Kwesi Nyantakyi looks to have been cleared by FIFA of any match fixing allegations following a preliminary investigation as the world governing body has referred the claims of a UK newspaper to the Ghana Football Association to investigate.
The ruling by the Swiss-based body is a massive boost for the President of the Ghana Football Association who is seeking to launch a legal action against the English newspaper the Daily Telegraph over the report made during the World Cup in Brazil in June.
Nyantakyi, the President of the Ghana Football Association, was accused by the Daily Telegraph of being involved in match fixing before the World Cup which sparked international attention on Ghana.
This sparked the investigatory chamber of the FIFA Ethics Committee to wade into the matter to demand evidence from all parties involved in the matter including the Daily Telegraph.
The Daily Telegraph produced an undercover report in June, in which they staged a set-up with the Ghana FA, in which they claim they wanted to expose the football officials as match-fixers.
But the FIFA Ethics Committee, which has in the past dealt with and suspended several football officials following some allegations, has steered clear from declaring Nyantakyi guilty insisting the GFA should investigate the matter.
"The investigatory chamber of the FIFA Ethics Committee has concluded a preliminary investigation in relation to alleged match manipulation involving officials of the Ghana Football Association and a players’ agent licensed by the same association," a statement from FIFA read on Monday.
"It followed articles published by UK newspaper The Telegraph between 22-24 June 2014 and the airing of the Dispatches programme “How to fix a football match” on Channel Four on 23 June 2014 that made claims of an alleged case of match manipulation linked to the organisation of international friendly matches involving Ghana’s national team."
FIFA says based on the information it has received from the Daily Telegraph newspaper, the Channel Four television station and the Ghana Football Association, it has decided that the competent body to investigate the matter if the Ghanaian federation.
"The preliminary investigation, conducted in accordance with art. 62 of the FIFA Code of Ethics, included a request for documents and information from the relevant parties," the FIFA statement said.

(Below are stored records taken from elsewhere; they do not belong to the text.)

Calculated properties

[DFT-PBE] Ni6Cd2B (Fm-3m, #225): formation energy = -0.08 eV per atom
[r2SCAN+U] Rb2LiCoF6 (P63mc, #186): formation energy = -2.78 eV per atom
[r2SCAN+rVV10] zirconium monobromide (P4/nmm, #129): formation energy = -0.89 eV per atom
[DFT-r2SCAN] GdPd2Bi (I4/mmm): formation energy = -0.73 eV per atom
[r2SCAN+U] Na2Ni3O6(O2) (P-1, #2): formation energy = -0.98 eV per atom
[DFT-r2SCAN] rock-salt lanthanum monoselenide (Fm-3m, #225): formation energy = -2.26 eV per atom [lab value: formation enthalpy = -398.5 kJ/mol (298 K)]
[DFT-r2SCAN] Sr4AgPSe2 (Cmmm, #65): formation energy = -1.56 eV per atom
[r2SCAN+U] Ti3F11 (C2, #5): formation energy = -3.52 eV per atom
[DFT-r2SCAN] Cd2GeSi3As4 (P1, #1): formation energy = -0.11 eV per atom
[DFT-r2SCAN] Cs2LiVO4 (Cmc21): formation energy = -2.45 eV per atom
[DFT-HSE06] double perovskite Sr2FeIrO6 (C2/m, #12): formation energy = -1.93 eV per atom
[r2SCAN+rVV10] IrSeCl (P63mc, #186): formation energy = -0.52 eV per atom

"Based on an analysis of the material, which included the limited portion of the footage made available by the relevant media outlets, and pursuant to the relevant rules established by the FIFA Code of Ethics, the investigatory chamber has decided to refer the matter to the Ghana FA."
FIFA would have dealt with the matter itself if Nyantakyi was to have been found culpable of any wrong doing says it will continue to investigate the matter despite handing over the case for the GFA to investigate it.
"In light of the seriousness of the allegations, the investigatory chamber will continue to monitor the investigations and any future proceedings conducted by the competent bodies of the Ghana FA, and reserves its right to revisit its position on this matter at any time," the FIFA statement concluded.
Nyantakyi said the report was a crude and defamatory ‘cut and paste’ job from the Telegraph, cooked and edited to their whims to make the Ghana FA and Ghanaian football generally look bad.
The Ghana football chief is so confident in his innocence that he’s decided to take legal action – and is going to sue the Daily Telegraph for what he deems to have been manipulative malpractice.
FIFA's Ethics Committee would have banned and fined Nyantakyi if he was found guilty of any wrongdoing following the allegations by the newspaper as the Ghana FA chief works on their associations committee.
Nigeria's Amos Adamu received a three-year ban and 10,000 Swiss franc (£6,341) fine from Fifa's ethics committee today after being found guilty of breaching bribery rules following an undercover report by a UK newspaper in November 2010.
His fellow FIFA executive committee member Reynald Temarii was also suspended for a year and fined 5,000 Swiss francs (£3,170) for breaching rules on loyalty and confidentiality following a similar undercover report.